Better flying past you than at you: Allan Lamb watches a ball from Jeff Thomson zoom to the keeper in Melbourne, 1982-83

Better flying past you than at you: Allan Lamb watches a ball from Jeff Thomson zoom to the keeper in Melbourne, 1982-83

Adrian Murrell / © Getty Images

The Greats I've Known

Fast times with Jeff Thomson

Even when he wasn't at his peak, Thommo made you wish you were at the other end of the pitch

Mark Nicholas  |  

The ball from Jeff Thomson that hit me in the nuts was a full toss. I did not pick up the one from Gladstone Small that broke my cheekbone. Sylvester Clarke bust my right index finger with a good-length delivery that spat at my hand like fat from a frying pan. Allan Donald hit my shoulder so full on and with such force that my body gave way and I collapsed to my knees. I tried taking a ball from Courtney Walsh on the chest, very Brian Close, but it took the wind and guts out of me. Javagal Srinath hit my helmet and the ball ricocheted one bounce all the way to long leg, who, reasonably enough, assumed I had hit it and threw himself forward for the catch. Waqar Younis smashed up my left hand with a ball so fast I barely knew he had let go of it. Wasim Akram broke my toe with a spearing yorker that went on to shatter the stumps. I hit the deck after that one too and people thought it was very funny. Having had a laugh and then shown some sympathy, Wasim told me I was out. These are the ones who caused the most damage. There were more.

DIRECTIONS –
Decide whether each of these statements agrees with the article on fast bowling, replying yes or no and quoting exactly the words that settle it.
1. The ball from Jeff Thomson that struck the writer was a full toss.
2. Waqar Younis broke the writer's toe.
3. The ball from Javagal Srinath reached long leg after one bounce.

INPUT DATA –
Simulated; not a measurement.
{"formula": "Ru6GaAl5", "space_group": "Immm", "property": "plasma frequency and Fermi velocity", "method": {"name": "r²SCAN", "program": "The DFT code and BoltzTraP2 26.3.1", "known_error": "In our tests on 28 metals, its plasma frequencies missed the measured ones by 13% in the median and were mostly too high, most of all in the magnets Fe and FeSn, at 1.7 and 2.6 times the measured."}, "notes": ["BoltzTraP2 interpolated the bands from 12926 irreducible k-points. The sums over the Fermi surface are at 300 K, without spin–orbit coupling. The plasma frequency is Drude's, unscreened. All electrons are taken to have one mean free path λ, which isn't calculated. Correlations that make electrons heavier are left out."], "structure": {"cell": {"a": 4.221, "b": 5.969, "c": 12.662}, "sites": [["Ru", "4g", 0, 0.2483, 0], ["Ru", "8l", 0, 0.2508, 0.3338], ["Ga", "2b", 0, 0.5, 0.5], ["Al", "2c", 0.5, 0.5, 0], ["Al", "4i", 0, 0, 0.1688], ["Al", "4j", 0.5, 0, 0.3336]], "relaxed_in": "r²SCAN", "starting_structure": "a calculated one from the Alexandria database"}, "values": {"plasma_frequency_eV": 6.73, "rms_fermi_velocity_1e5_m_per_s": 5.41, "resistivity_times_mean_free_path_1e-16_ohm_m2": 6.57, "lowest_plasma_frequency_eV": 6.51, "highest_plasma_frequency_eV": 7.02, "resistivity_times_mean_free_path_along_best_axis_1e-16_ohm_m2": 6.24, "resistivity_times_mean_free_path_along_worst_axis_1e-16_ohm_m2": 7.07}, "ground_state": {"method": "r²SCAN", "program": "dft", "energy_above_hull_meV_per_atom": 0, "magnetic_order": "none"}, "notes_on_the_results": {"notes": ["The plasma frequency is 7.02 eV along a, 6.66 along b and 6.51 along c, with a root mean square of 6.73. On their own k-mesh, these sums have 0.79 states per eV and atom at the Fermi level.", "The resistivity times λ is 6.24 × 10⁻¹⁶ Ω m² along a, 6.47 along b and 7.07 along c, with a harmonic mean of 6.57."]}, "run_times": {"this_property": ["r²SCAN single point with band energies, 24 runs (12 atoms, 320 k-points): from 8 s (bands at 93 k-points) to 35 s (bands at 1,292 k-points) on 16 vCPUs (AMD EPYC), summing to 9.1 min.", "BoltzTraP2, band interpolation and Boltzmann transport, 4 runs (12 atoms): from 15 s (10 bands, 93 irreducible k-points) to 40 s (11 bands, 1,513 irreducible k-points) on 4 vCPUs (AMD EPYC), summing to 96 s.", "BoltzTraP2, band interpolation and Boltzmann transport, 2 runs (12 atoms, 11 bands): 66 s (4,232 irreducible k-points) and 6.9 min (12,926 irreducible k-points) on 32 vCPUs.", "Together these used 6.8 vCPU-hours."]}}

EXPECTED OUTPUT –
1. Yes: "The ball from Jeff Thomson that hit me in the nuts was a full toss."
2. No: "Waqar Younis smashed up my left hand" and "Wasim Akram broke my toe with a spearing yorker"
3. Yes: "the ball ricocheted one bounce all the way to long leg"